Assignment: Using the entries that follow, write out the line containing "La -21.56 3.179 -16.649", the line containing "O -6.583 2.748 -8.197", and every line between them, exactly and nothing else.

Material provided:
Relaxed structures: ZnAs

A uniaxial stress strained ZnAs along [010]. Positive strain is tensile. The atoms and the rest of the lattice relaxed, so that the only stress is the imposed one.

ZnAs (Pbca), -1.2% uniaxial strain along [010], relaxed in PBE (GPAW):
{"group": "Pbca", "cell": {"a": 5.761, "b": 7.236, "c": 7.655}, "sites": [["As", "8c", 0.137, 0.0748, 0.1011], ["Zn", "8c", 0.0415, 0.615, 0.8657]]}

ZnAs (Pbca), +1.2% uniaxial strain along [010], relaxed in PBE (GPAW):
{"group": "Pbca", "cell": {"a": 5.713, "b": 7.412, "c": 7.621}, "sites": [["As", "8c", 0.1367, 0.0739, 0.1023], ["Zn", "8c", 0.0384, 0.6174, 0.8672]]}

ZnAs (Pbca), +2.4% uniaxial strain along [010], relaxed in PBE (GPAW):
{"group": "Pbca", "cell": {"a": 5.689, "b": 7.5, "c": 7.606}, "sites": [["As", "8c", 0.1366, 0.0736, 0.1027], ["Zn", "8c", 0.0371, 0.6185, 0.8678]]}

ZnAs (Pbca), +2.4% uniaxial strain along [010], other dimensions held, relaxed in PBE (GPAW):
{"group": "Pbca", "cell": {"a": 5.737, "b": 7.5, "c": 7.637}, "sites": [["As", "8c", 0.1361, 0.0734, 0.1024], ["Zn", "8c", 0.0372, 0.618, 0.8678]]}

--

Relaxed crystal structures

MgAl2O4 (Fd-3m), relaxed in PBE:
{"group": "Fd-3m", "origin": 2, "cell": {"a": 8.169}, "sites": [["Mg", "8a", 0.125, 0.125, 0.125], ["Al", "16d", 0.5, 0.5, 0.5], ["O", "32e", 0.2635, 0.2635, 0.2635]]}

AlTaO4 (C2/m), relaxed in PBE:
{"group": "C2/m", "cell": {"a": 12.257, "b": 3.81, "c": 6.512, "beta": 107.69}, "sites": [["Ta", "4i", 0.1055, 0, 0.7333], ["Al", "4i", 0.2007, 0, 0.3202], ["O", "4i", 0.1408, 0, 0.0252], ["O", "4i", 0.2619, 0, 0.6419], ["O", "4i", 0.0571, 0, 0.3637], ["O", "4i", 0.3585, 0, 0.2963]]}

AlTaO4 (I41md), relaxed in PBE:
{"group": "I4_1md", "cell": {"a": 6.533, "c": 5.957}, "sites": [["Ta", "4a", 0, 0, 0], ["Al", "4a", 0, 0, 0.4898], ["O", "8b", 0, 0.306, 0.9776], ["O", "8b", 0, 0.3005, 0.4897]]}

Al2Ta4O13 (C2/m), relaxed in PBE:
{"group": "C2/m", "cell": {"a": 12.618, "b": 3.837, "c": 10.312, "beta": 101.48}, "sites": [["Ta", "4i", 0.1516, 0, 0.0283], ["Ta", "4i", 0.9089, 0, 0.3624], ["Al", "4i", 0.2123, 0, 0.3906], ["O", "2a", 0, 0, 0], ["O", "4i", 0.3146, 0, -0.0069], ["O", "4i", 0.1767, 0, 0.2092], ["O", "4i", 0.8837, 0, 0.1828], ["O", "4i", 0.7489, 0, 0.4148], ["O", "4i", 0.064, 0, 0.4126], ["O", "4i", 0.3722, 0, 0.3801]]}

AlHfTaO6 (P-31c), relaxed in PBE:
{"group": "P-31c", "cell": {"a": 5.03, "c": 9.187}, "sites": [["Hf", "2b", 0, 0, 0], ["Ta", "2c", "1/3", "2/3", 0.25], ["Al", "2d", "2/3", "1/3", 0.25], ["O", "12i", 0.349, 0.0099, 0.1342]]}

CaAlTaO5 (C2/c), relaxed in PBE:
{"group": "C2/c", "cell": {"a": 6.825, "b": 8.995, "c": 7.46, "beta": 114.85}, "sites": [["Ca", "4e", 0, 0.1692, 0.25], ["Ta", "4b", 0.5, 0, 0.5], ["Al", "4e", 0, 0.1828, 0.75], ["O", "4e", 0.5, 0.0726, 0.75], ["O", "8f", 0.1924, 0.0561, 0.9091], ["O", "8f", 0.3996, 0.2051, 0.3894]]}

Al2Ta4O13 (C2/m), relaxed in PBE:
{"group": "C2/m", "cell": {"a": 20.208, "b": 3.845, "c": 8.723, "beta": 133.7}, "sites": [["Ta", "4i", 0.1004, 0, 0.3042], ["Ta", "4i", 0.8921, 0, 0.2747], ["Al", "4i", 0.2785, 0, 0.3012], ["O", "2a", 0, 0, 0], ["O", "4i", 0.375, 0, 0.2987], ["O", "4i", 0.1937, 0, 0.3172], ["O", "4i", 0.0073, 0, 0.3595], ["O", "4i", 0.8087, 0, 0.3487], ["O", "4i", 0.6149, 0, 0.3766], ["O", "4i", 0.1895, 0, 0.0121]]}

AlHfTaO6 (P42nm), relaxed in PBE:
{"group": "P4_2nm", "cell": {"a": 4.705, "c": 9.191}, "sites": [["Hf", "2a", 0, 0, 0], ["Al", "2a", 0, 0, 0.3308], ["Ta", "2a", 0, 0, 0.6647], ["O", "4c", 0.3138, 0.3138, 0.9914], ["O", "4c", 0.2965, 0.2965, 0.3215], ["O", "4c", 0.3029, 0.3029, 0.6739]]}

* * *

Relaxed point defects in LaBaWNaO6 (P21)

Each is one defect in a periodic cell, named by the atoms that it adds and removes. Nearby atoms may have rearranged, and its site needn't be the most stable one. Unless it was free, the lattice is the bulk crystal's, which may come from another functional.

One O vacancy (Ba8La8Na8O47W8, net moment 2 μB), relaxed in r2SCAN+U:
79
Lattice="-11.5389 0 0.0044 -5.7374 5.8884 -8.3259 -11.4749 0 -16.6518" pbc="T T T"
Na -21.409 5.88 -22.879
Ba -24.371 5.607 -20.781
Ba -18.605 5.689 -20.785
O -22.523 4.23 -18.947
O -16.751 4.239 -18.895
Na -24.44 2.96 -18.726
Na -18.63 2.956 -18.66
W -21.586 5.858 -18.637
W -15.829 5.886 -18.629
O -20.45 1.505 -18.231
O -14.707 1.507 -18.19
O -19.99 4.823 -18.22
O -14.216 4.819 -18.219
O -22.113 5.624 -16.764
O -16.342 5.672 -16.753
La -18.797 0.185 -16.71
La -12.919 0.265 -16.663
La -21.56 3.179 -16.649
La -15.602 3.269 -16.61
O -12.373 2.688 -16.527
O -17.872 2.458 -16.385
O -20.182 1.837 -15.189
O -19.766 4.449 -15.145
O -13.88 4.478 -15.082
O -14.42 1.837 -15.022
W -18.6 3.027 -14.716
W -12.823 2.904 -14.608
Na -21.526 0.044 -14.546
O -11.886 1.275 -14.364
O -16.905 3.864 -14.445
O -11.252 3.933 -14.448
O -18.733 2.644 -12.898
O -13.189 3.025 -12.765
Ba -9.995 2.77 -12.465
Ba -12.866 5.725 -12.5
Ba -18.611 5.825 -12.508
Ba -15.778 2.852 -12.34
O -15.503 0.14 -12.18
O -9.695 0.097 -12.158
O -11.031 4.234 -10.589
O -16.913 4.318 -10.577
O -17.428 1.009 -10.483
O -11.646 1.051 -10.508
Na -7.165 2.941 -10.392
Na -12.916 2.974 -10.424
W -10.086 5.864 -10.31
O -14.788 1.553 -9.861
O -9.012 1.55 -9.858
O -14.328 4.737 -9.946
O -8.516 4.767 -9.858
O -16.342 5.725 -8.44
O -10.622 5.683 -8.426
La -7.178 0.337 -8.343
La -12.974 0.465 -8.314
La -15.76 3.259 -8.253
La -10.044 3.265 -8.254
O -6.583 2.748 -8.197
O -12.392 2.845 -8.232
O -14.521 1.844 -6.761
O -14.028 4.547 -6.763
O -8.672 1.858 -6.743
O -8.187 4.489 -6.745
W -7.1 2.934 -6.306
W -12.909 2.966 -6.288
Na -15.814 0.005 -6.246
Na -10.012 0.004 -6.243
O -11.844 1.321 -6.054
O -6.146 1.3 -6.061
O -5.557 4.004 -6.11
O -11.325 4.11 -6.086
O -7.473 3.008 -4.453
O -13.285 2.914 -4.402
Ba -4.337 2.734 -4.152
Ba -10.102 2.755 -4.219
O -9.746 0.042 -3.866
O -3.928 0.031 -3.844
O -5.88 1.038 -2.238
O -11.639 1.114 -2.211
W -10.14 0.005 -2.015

Task solution:
La -21.56 3.179 -16.649
La -15.602 3.269 -16.61
O -12.373 2.688 -16.527
O -17.872 2.458 -16.385
O -20.182 1.837 -15.189
O -19.766 4.449 -15.145
O -13.88 4.478 -15.082
O -14.42 1.837 -15.022
W -18.6 3.027 -14.716
W -12.823 2.904 -14.608
Na -21.526 0.044 -14.546
O -11.886 1.275 -14.364
O -16.905 3.864 -14.445
O -11.252 3.933 -14.448
O -18.733 2.644 -12.898
O -13.189 3.025 -12.765
Ba -9.995 2.77 -12.465
Ba -12.866 5.725 -12.5
Ba -18.611 5.825 -12.508
Ba -15.778 2.852 -12.34
O -15.503 0.14 -12.18
O -9.695 0.097 -12.158
O -11.031 4.234 -10.589
O -16.913 4.318 -10.577
O -17.428 1.009 -10.483
O -11.646 1.051 -10.508
Na -7.165 2.941 -10.392
Na -12.916 2.974 -10.424
W -10.086 5.864 -10.31
O -14.788 1.553 -9.861
O -9.012 1.55 -9.858
O -14.328 4.737 -9.946
O -8.516 4.767 -9.858
O -16.342 5.725 -8.44
O -10.622 5.683 -8.426
La -7.178 0.337 -8.343
La -12.974 0.465 -8.314
La -15.76 3.259 -8.253
La -10.044 3.265 -8.254
O -6.583 2.748 -8.197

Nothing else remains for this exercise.